Singer Niclas Swedentorp, diminutive and short haired, cuts an incongruous figure and yet has a strong vocal range (not to mention a dry sense of humour) and barely missed a note.
‘Soldiers’ had a slight Thin Lizzy feel to it, ‘Straight Things Out’ rocked around a punchy riff and the catchier ‘Time’ ended an excellent set just short of an hour that would certainly have been worthwhile headline material.
House of Lords came on stage with a surprise as the three band members played a trio of songs from their new project Maxx Explosion.
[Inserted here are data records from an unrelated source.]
{"compound": "single gas-phase pair of neutral C and Si atoms", "system": "for the lowest-energy unrestricted determinant found", "method": "scalar-relativistic r²SCAN", "N↑ − N↓ at 0.7 Å separation": 0.00, "N↑ − N↓ at 0.8 Å separation": 0.00, "N↑ − N↓ at 0.9 Å separation": 0.00, "N↑ − N↓ at 1 Å separation": 0.00, "N↑ − N↓ at 1.1 Å separation": 0.00, "N↑ − N↓ at 1.4 Å separation": 2}
{"compound": "bare TiN(100)", "system": "Hf atom (in C9H24HfN3; bonded to 3 N, and to N of the surface) of the adsorbed product of the step Hf(NEtMe)4 → Hf(NEtMe)3* + NEtMe*, coverage 0.86 per nm²", "method": "r²SCAN ΔSCF on r²SCAN+rVV10 geometries", "remark": "not checked against measurements; the product may have lower forms; less sure for a transition metal in a compound", "core-level Hf 4f7/2 binding-energy shift (relative to Hf bonded to 4 N in gaseous Hf(NEtMe)4, after adding the adsorbate-free surface's work function) [eV]": -1.66, "initial-state part of the Hf 4f7/2 shift (relative to Hf bonded to 4 N in gaseous Hf(NEtMe)4, after adding the adsorbate-free surface's work function) [eV]": 0.87, "final-state (screening) part of the Hf 4f7/2 shift (relative to Hf bonded to 4 N in gaseous Hf(NEtMe)4, after adding the adsorbate-free surface's work function) [eV]": -2.53}
{"compound": "sinoite (N2OSi2)", "system": "antisite O on the N sublattice adjacent to a Si-site vacancy, in the q = -1 charge state", "method": "r²SCAN", "remark": "such values missed their lab check", "initial-state N 1s core-level binding energy shift relative to the pristine crystal for an atom 3.3 Å from the defect center [eV]": 0.52, "initial-state N 1s core-level binding energy shift relative to the pristine crystal for an atom 3.9 Å from the defect center [eV]": -0.88, "initial-state N 1s core-level binding energy shift relative to the pristine crystal for an atom 4.0 Å from the defect center [eV]": -0.89, "initial-state O 1s BE shift vs. the perfect crystal (avg. of 2 atoms, 4.5 Å from defect center) [eV]": -0.38, "initial-state N 1s core-level binding energy shift relative to the pristine crystal for an atom 4.6 Å from the defect center [eV]": -0.30, "initial-state N 1s core-level binding energy shift relative to the pristine crystal for an atom 5.0 Å from the defect center [eV]": -0.39}
{"compound": "reaction Cu(CF3C(O)CC(CF3)O)(hfac)* → Cu(hfac)* + CF3C(O)CC(CF3)O* on Cu(111)", "system": "hfac: hexafluoroacetylacetonate", "method": "r²SCAN+rVV10//rev-vdW-DF2", "remark": "the same calculation in rev-vdW-DF2 missed its lab check; the saddle has no imaginary mode on a rigid slab", "activation energy from the adsorbed reactant [eV]": 0.17}
{"compound": "gaseous LaCl", "method": "r²SCAN-D4//PBE0-D3(BJ)", "remark": "a ground state's spin is unsure", "singlet → triplet spin-state energy ΔE [kJ mol⁻¹]": -2.8}
{"compound": "an adlayer of TiCp on Si-terminated C49-TiSi2(021) (axes a < c < b)", "system": "1.9 nm² cell", "method": "rev-vdW-DF2", "remark": "not checked against measurements", "E_f per adsorbate at 3.7 nm⁻² (average, referenced to Ti(s), CH4(g) and H2(g)) [eV]": 3.55, "E_f per adsorbate at 4.2 nm⁻² (average, referenced to Ti(s), CH4(g) and H2(g)) [eV]": 3.76}
{"compound": "Pt", "space_group": "Fm-3m", "system": "selenium replacing platinum at the intrinsic stacking fault on the (111) plane", "method": "PBEsol on r²SCAN geometries", "remark": "not checked against measurements; a lower structure may be missing; may be too low, as whole planes slid", "segregation energy at the site closest to the fault plane (negative = bound) [eV]": -0.503}
{"compound": "gas-phase reaction HCl + Si(NH2)(OSiH3)3 → NH3 + SiCl(OSiH3)3", "system": "second reactant: a molecular model of an amino group on oxide; surface modeled: silicon oxynitride", "method": "r²SCAN-D4//ωB97X-D3(BJ)", "remark": "not checked against measurements", "activation enthalpy ΔH‡ at 298 K for the singlet pathway from isolated reactants [kJ mol⁻¹]": -0.7}
{"compound": "interstitial H near the interface of nitrided SiO2 on 4H-SiC(11-20)", "system": "1.5 Å into the 4H-SiC from interface 2, bonded to 1 N at charge +1, bonded to 2 Si at charge -1", "method": "r²SCAN", "remark": "one site in one model; shallow levels aren't counted; its depth differs with its charge", "stable charge state at the VBM of 4H-SiC [e]": 1, "defect charge state with the Fermi level at the conduction band edge of 4H-SiC [e]": -1}
{"compound": "gas-phase dissociative ionization e⁻ + SnMe3(CH2Ph) → SnMe3⁺ + CH2Ph + 2 e⁻", "method": "ωB97M-V//ωB97X-D3(BJ)", "remark": "not checked against measurements", "thermochemical threshold at 0 K [eV]": 8.85}
{"compound": "gas-phase reaction GaMe3 + H2O → GaMe2(OH) + CH4", "method": "transition-state theory on r²SCAN-D4//PBE0-D3(BJ)", "remark": "not checked against measurements; the barrier from the reactants' complex may be much higher", "log10 of the pseudo-first-order rate coefficient (s⁻¹) at 200 °C under 100 Pa of the co-reactant": -0.5, "log10 of the pseudo-first-order rate coefficient (s⁻¹) at 300 °C under 100 Pa of the co-reactant": 0.1, "log10 of the pseudo-first-order rate coefficient (s⁻¹) at 400 °C under 100 Pa of the co-reactant": 0.6}
{"compound": "low quartz (O2Si)", "system": "O-site vacancy, charge +1, spin 1/2, about C1 symmetry, nucleus: O with 2 Si at 1.61 Å, 4.2 Å from the atom with the most spin, mean of 2 alike", "method": "HSE", "remark": "this charge is never the stable one", "isotropic part of the ¹⁷O hyperfine tensor [MHz]": -3.59, "¹⁷O axial hyperfine parameter b with A∥ = a + 2b [MHz]": -0.36, "¹⁷O nuclear quadrupole coupling e²Qq/h [MHz]": -5.37, "η": 0.21, "N↑ − N↓ in the atom's Voronoi cell [electrons]": 0.002, "l = 1 component of the spin population in the atom's PAW sphere [electrons]": 0.001}
{"compound": "amorphous HfO2 film surface with an areal OH density of 6.7/nm²", "system": "reaction O-[C5H13O2Si]* + HfCp(NMe2)3 → O-Hf(C5H5)(NMe2)2* + [C5H13O2Si]NMe2* (HfCp(NMe2)3 = (cyclopentadienyl)tris(dimethylamido)hafnium) at a full inhibitor layer of trimethoxy(propyl)silane (bound by Si(nPr)(OMe)3 + H* → SiC5H13O2* + CH4O; 2.5 per nm²), less one molecule per cell,, slab cell with a surface area of 1.19 nm²", "method": "ωB97M-V//r²SCAN+rVV10", "remark": "not checked against measurements; a higher saddle may lie on the way; an unconfirmed saddle; one patch of a glass that a learned potential made", "transition-state energy relative to the separated reactants [eV]": 0.68, "Ea from the adsorbed state [eV]": 1.87}
{"compound": "Ni2Si", "space_group": "Pnma", "system": "(111) slab, outer planes as cut: Ni/Si/Si/Ni2 at depths of 0.0/0.6/0.8/1.0 Å, axes: 5.0 × 3.7 × 7.0 Å", "method": "rev-vdW-DF2", "remark": "not checked against measurements", "γ_surf (at mid-range chemical potentials) [J m-2]": 2.1, "γ_surf (Si-poor limit) [J m-2]": 2.3, "γ_surf (Si-rich limit) [J m-2]": 2.0}
{"compound": "α-Al2O3", "system": "C substitutional on O adjacent to a Ga substitutional on Al, charge -1, C1 symmetry, local vibrational mode: the only one", "method": "RPBE at r²SCAN's lattice", "remark": "its lab check passed, but had no case like this", "harmonic vibrational frequency [cm⁻¹]": 974}
{"compound": "gas-phase dissociation AlHMeCl → AlHCl + CH3", "method": "ωB97M-V//ωB97X-D3(BJ)", "remark": "not checked against measurements", "D_0 [eV]": 3.61}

They were impressive melodic hard rock with bassist Chris McCarvill doing a good job with the singing, reminding me of Firehouse’s CJ Snare, but it was not what people had paid to see.
Fortunately singer and sole HoL original member James Christian joined them and the set began in earnest with a lengthy taped intro leading into a splendid ‘Sahara’. James was in excellent voice although hiding throughout behind a pair of shades suggested he might not be feeling at his finest.
The current line up has been together for several years now, over which point the newer material has gradually edged out the oldies from the Gregg Giuffria years, with the exception of a typically majestically delivered ballad ‘Love Don’t Lie’ – enhanced by the taped keyboards that I always find infuriating at a modern day HoL show.
Numbers like ‘Big Money’, ‘Into Battle’ and ‘Permission To Die’ – the latter two from the new Precious Metal album- were significantly heavier, while ‘Sleeping With The Sharks’ saw James straining outside his usual deep vocal register.
The oldies were saved for later in the set, with should-have-been hit ‘I Wanna Be Loved’ featuring an excellent solo from Jimi Bell, who resembles - in appearance rather than his rapid soloing style – a young Tony Iommi with his black hair, crucifixes and left handed guitar, before another lengthy taped intro gave way to the pomp sounds of ‘Pleasure Palace’.
However the pacing of the show was uneven, with further time taken up by a lengthy drum solo and a strange ending in which a lengthy band jam gave way to a brief return for ‘Slip Of The Tongue’, and a low key exit with James failing to say goodbye to the fans and close off the show.
While sublime in parts, the House of Lords show fell short of Coldspell’s sustained excellence and on merit alone the Swedes probably would have been deserved headliners.